Tragically there are no preserved representatives of express engines from the LNWR in the 20th century with us today. Given this gap, those unfamiliar with Britain's railway heritage might be forgiven to think that the LNWR was a minor and incidental concern; a mere footnote in the rich
and colourful history of the railways of Britain. However what has come down to us by way of preservation presents a very distorted story. The South Eastern & Chatham Railway; a far smaller and less prosperous concern, confined to the south-east corner of England for instance has more engines in preservation than the LNWR, which at the time of grouping in 1923 was the largest of all railway companies with the most extensive network, extending from London in the south to Carlisle in the north and from Leeds and Peterborough in the east to Holyhead and Swansea in the West. The LNWR served most major cities in England and also had the largest fleet of engines and rolling stock. Its rich heritage was unmatched by any save perhaps the far better known Great Western Railway.
The LNWR was a justifiably proud and grand concern with a heritage extending way back to the dawn of rail in Britain. The company's constituents included some of the earliest railways in the world; the London & Birmingham Railway, which was the first intercity line into London; the Grand Junction Railway; and the world's first intercity rail link, the famous Liverpool & Manchester Railway. In its formative years the LNWR could claim legendary names such as Edmund Bury, Francis Trevithick, James McConnell and John Ramsbottom amongst its engineering pedigree and at its height, no locomotive works in the country could match the scale and output of Crewe.
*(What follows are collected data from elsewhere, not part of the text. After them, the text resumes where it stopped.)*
# Output of a DFT surrogate for known or invented materials (not first-principles results)

CaZrO3/PbTiO3 on NdGaO3(001); an ML model of a dielectric-dependent hybrid with spin–orbit coupling (remark: this method failed a lab check); valence band offset ΔE_v (positive if lower in PbTiO₃): -1.59 eV
interface of KTaO₃ with PbZrₓTi₁₋ₓO₃ (x = 0.75) on K₀.₅Na₀.₅TaO₃(001); an ML model of a dielectric-dependent hybrid with spin–orbit coupling (remark: this method failed a lab check); valence band offset ΔE_v (positive if lower in PbZr₀.₇₅Ti₀.₂₅O₃): -1.15 eV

Output of a DFT surrogate.

| formula | symmetry | functional | predicted band gap E_g [eV] |
|---|---|---|---|
| trigonal Pt1 Sc2 Zr2 | P3̄m1 | ML-r2SCAN | 0.00 |
| hexagonal Al1 Ir1 Zr1 | P6̄2m | ML-r2SCAN | 0.00 |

Sc₂O₃(110) (Ia3̄)/SiO₂(101) (P4₃2₁2) heterojunction by ML-r2SCAN+rVV10 with HSE06 band edges -> valence offset (film less substrate) 1.02 eV
I41/amd BaCu2O2(101) on R-3 BaSnF6(11-20) by ML-r2SCAN+rVV10 with HSE06 band edges -> valence offset (film less substrate) 6.27 eV
HfO₂(101̄) (P2₁/c)/SbI₃(0001) (R3̄) heterojunction by ML-r2SCAN+rVV10 with HSE06 band edges -> valence offset (film less substrate) -0.88 eV
F-43m ZnSe(110) on Fd-3m ZnCr2O4(100) by ML-r2SCAN+rVV10 with HSE06 band edges -> valence offset (film less substrate) 1.31 eV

crystal, space group, method, remark, ω_max(Γ) [cm⁻¹]
BaZn2O3, Immm, ML-r2SCANh, without LO-TO splitting, 550
Na2CaB2SO4, P3, ML-DFT-r2SCAN, without LO-TO splitting, 1502
NaPrS2, C2/c, ML-r2SCAN+rVV10, without LO-TO splitting, 268
LaAl2AuO8, Cmcm, ML-r2SCAN+U, without LO-TO splitting, 907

Fe7SnTe8 in Fm-3m, Fe and Sn on each other's sites, charge: 0 by ML-r²SCAN+rVV10 => ΔE for site exchange of a nearby atom pair 0.79 eV
Mg9YbCa2 in Cmm2, (010) surface plane by an ML model of the study of adsorption in HSE06 (starting from r²SCAN's structures) => ΔE_ads(CH3) at the HSE06 level 0.30 eV
Mn2Na4Si3O10 in C2/c by ML-r²SCAN+U (remark: without LO-TO splitting) => top zone-centre optical mode 1041 cm⁻¹
CuCo4Cr9Sr10O44 in Fmm2 by ML-r²SCAN+U => formation enthalpy -2.20 eV per atom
F7RhS (P23) by ML-r2SCAN+rVV10 -> formation energy from the elements -1.8 eV/atom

It is hard to disagree that LNWR deserves its epithet 'The Premier Line' and yet today so little remains to remind us of its glory. Even LNWR's magnificent London terminus, Euston and its iconic Doric arch were senselessly demolished in 1962 despite considerable opposition. The LNWR George the Fifth Locomotive Trust has been established to right a wrong. We seek to create a unique representative of 20th century express locomotive from this endlessly fascinating enterprise.